EDWARD S. AARONS – Assignment Bangkok. CIA agent Sam Durell #33. Gold Medal, paperback original; 1st printing, May 1972.

   If the listing before the title page is correct, this is #33 in Aarons’ long-running Sam Durell series. Durell is the Cajun-born CIA agent whose adventures ranged over three decades of world disorder, from the dark, dismal days of Europe soon after the Iron Curtain began, on through the era of deep-trenched US involvement in Southeast Asia, and beyond.

   His mission in Thailand in this book is on three levels. Ostensibly he is in Bangkok as part of an economic/agricultural advisory team. He thinks he’s there to retrieve another agent who has been investigating revolutionary forces in the northern part of the country. Soon after his arrival, however, he discovers that opposing forces know more about his real mission than he does.

   In other words, Durell is in deep trouble from the very first paragraph on. And this is an action story, through and through. And once again, Aarons’ eye for exotic, picturesque detail does not fail the reader: this is a part of the world I have never been in, and probably never will be, but as far as it’s possible, I feel as though I’ve just returned from a prolonged visit there.

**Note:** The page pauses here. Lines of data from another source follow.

{"formula": "hexagonal CdTe", "xc": "Stillinger-Weber (force field)", "volume [Å³/atom]": 34.4, "expt.": "CdTe (F-43m): volume 34.01 Å³/atom (diffraction)"}
{"formula": "MgCdS2", "sg": "P3m1, trigonal", "case": "+4.5% strain along [11-20], no Poisson relaxation", "xc": "HSE06@PBE", "calculated band gap [eV]": 2.65}
{"formula": "GeSi3O8", "sg": "Immm, orthorhombic", "case": "-4.5% strain along [010], no Poisson relaxation", "xc": "PBEsol", "uniaxial stress, positive in tension [GPa]": -32.43}
{"formula": "Sn2GeSiO8", "sg": "Cmm2, orthorhombic", "xc": "AM05", "hole mass (harmonic mean over directions) [m_e]": 1.565}
{"formula": "cubic BaCl2", "sg": "Fm-3m, cubic", "case": "+1% axial strain in the [001] direction", "xc": "PBE+D3(BJ)", "hole mass (harmonic mean over directions) [m_e]": 1.166, "energy relative to the unstrained cell [meV/atom]": 0.420, "uniaxial stress, positive in tension [GPa]": 0.413}
{"formula": "CsW3O9", "sg": "P6/mmm, hexagonal", "xc": "PBE", "volume [Å³/atom]": 14.4}
{"formula": "SrH4O3", "sg": "Pmc21", "case": "+1.6% biaxial strain in the (100) plane, other dimensions held", "xc": "PBE+D3(BJ)", "remark": "doubtful", "hole mass (harmonic mean over directions) [m_e]": 3.572}
{"formula": "Sb4Se3Te3", "case": "2D sheet, uniaxial strain of +1.5% parallel to the shortest primitive vector", "xc": "PBE", "lattice constant a [Å]": 4.256, "lattice constant b [Å]": 7.232, "mean distance to the nearest neighbour [Å]": 2.915, "height between the outermost atoms [Å]": 7.241, "shortest distance from Sb to its first shell of neighbours [Å]": 2.803, "longest distance from Sb to its first shell of neighbours [Å]": 3.161}
{"formula": "VCo2Ge", "sg": "Fm-3m", "case": "at 8 GPa", "xc": "WC", "density of states within about 0.2 eV of the Fermi level [states/eV per atom]": 1.169, "mean Fermi velocity [10⁵ m/s]": 1.690, "spin polarisation near the Fermi level [%]": 21.60, "largest spin moment on one atom [μB]": 0.957}
{"formula": "TaNbAsP", "sg": "Cm", "case": "-1.5% uniaxial strain along [010]", "xc": "PET-OMAD-S (machine-learned potential)", "energy relative to the unstrained cell [meV/atom]": 2.164, "uniaxial stress, positive in tension [GPa]": -2.910}
{"formula": "Cd2HgZnTe4", "sg": "Cm", "xc": "PET-OMat-S (machine-learned potential)", "lowest optical phonon at the zone centre (negative if imaginary) [cm⁻¹]": -55.80}
{"formula": "Pd3Co3Si2", "sg": "Pmmm, orthorhombic", "xc": "PBE", "net magnetic moment [μB/atom]": 0.40}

   Unfortunately, I think that with this number of entries in a single series, Aarons’ zest for a spine-tingling story might have been beginning to fail him. There are plots and subplots, but none of them seem to amount to much. Durell and his cohorts in espionage simply have too easy of a time of it (even though they would never say so themselves, if you ever had a chance to ask.)

   All the ingredients are here, but in this book, I think Aarons was only going through the motions.

– Very slightly revised from Mystery*File #32, July 1991.